[Task statement]:
As the answer, set down the lines below from the one containing "Calculations on Al1" through the one containing "(Pt) 19.5 Å³ |", exactly and inclusively, and no others.

[Listed records]:
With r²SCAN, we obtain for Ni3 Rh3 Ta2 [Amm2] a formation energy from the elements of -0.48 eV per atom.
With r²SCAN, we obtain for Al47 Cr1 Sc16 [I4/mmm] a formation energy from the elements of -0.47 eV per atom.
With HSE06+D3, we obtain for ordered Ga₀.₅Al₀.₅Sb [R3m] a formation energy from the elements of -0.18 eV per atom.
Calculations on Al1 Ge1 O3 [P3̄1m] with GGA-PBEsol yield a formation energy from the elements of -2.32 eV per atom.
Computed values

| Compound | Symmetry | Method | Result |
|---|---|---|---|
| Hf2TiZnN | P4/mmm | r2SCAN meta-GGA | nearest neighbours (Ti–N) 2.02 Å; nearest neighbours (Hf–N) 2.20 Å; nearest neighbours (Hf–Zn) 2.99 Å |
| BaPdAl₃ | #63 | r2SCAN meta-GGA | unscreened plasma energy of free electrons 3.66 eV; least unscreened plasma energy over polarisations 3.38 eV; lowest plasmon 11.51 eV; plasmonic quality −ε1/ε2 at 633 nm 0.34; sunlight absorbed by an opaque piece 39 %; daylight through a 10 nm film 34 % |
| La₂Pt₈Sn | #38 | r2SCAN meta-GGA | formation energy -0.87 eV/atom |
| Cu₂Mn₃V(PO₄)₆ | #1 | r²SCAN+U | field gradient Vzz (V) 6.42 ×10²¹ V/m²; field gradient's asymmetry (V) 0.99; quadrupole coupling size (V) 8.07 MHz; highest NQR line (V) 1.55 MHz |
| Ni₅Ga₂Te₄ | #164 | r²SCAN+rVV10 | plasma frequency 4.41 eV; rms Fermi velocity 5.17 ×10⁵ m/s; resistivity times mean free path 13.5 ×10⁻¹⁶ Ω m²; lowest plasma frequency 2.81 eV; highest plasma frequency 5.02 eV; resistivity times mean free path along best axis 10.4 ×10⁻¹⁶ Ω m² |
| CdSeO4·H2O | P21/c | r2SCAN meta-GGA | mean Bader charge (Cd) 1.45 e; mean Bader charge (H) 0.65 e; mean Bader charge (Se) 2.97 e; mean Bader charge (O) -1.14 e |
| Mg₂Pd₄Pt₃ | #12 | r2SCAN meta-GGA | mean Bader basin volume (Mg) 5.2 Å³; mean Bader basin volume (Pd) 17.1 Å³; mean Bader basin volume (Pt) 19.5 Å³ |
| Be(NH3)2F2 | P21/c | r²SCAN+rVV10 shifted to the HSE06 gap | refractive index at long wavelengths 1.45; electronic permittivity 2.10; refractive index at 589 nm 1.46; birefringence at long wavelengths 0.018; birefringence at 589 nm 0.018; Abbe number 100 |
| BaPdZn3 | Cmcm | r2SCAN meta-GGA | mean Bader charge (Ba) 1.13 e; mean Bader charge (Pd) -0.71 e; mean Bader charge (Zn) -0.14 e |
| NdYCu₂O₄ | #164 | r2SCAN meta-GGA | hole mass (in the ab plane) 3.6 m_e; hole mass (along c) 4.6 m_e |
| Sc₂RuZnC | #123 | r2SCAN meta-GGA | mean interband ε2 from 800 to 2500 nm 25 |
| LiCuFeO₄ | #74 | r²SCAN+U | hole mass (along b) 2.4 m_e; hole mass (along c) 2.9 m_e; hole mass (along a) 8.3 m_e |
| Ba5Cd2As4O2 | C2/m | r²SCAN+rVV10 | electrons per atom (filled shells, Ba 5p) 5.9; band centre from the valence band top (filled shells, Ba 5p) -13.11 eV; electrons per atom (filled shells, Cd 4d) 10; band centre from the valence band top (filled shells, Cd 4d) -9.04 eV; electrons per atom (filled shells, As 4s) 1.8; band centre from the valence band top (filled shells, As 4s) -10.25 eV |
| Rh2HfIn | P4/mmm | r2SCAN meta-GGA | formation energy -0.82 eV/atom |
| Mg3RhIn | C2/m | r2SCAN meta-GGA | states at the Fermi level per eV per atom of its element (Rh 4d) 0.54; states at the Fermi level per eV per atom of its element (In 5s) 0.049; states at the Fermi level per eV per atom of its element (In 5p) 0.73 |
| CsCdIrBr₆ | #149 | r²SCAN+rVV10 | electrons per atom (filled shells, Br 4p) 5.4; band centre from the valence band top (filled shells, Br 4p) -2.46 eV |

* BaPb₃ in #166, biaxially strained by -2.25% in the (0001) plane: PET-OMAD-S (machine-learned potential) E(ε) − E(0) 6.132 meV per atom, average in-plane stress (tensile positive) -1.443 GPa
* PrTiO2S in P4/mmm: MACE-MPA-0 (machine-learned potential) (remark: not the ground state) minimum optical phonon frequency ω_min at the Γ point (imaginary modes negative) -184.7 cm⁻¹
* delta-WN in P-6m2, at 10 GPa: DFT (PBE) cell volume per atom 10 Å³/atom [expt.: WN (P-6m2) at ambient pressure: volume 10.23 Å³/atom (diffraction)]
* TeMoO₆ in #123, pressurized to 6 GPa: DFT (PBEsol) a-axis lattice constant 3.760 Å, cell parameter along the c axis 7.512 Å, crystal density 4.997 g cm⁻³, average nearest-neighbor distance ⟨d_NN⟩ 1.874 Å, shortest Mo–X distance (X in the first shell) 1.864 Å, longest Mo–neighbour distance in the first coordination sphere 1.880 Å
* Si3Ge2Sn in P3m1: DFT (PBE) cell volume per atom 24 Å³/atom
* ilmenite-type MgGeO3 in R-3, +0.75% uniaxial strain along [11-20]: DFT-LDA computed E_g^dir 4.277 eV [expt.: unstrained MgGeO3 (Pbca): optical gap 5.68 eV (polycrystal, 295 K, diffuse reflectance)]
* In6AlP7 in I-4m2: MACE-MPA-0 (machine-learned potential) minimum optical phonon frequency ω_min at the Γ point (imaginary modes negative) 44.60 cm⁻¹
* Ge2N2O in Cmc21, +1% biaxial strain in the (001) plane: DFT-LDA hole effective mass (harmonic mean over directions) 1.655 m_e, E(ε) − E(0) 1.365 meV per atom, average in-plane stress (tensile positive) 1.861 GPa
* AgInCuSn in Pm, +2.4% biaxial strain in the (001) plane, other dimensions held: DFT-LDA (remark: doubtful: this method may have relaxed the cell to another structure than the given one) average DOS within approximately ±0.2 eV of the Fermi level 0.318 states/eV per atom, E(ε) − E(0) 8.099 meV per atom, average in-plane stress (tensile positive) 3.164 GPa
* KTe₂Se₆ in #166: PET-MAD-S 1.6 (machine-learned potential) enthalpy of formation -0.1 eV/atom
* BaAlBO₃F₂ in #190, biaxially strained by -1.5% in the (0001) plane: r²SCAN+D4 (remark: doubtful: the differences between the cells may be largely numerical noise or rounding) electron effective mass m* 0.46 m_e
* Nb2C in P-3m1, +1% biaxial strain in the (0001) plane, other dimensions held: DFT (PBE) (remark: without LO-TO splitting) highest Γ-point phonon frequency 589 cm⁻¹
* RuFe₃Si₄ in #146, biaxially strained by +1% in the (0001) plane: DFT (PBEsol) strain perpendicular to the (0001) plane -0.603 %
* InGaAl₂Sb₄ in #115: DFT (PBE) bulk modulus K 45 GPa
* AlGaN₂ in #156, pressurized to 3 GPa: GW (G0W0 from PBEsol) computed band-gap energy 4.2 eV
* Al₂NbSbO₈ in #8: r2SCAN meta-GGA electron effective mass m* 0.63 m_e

[Output of the task]:
Calculations on Al1 Ge1 O3 [P3̄1m] with GGA-PBEsol yield a formation energy from the elements of -2.32 eV per atom.
Computed values

| Compound | Symmetry | Method | Result |
|---|---|---|---|
| Hf2TiZnN | P4/mmm | r2SCAN meta-GGA | nearest neighbours (Ti–N) 2.02 Å; nearest neighbours (Hf–N) 2.20 Å; nearest neighbours (Hf–Zn) 2.99 Å |
| BaPdAl₃ | #63 | r2SCAN meta-GGA | unscreened plasma energy of free electrons 3.66 eV; least unscreened plasma energy over polarisations 3.38 eV; lowest plasmon 11.51 eV; plasmonic quality −ε1/ε2 at 633 nm 0.34; sunlight absorbed by an opaque piece 39 %; daylight through a 10 nm film 34 % |
| La₂Pt₈Sn | #38 | r2SCAN meta-GGA | formation energy -0.87 eV/atom |
| Cu₂Mn₃V(PO₄)₆ | #1 | r²SCAN+U | field gradient Vzz (V) 6.42 ×10²¹ V/m²; field gradient's asymmetry (V) 0.99; quadrupole coupling size (V) 8.07 MHz; highest NQR line (V) 1.55 MHz |
| Ni₅Ga₂Te₄ | #164 | r²SCAN+rVV10 | plasma frequency 4.41 eV; rms Fermi velocity 5.17 ×10⁵ m/s; resistivity times mean free path 13.5 ×10⁻¹⁶ Ω m²; lowest plasma frequency 2.81 eV; highest plasma frequency 5.02 eV; resistivity times mean free path along best axis 10.4 ×10⁻¹⁶ Ω m² |
| CdSeO4·H2O | P21/c | r2SCAN meta-GGA | mean Bader charge (Cd) 1.45 e; mean Bader charge (H) 0.65 e; mean Bader charge (Se) 2.97 e; mean Bader charge (O) -1.14 e |
| Mg₂Pd₄Pt₃ | #12 | r2SCAN meta-GGA | mean Bader basin volume (Mg) 5.2 Å³; mean Bader basin volume (Pd) 17.1 Å³; mean Bader basin volume (Pt) 19.5 Å³ |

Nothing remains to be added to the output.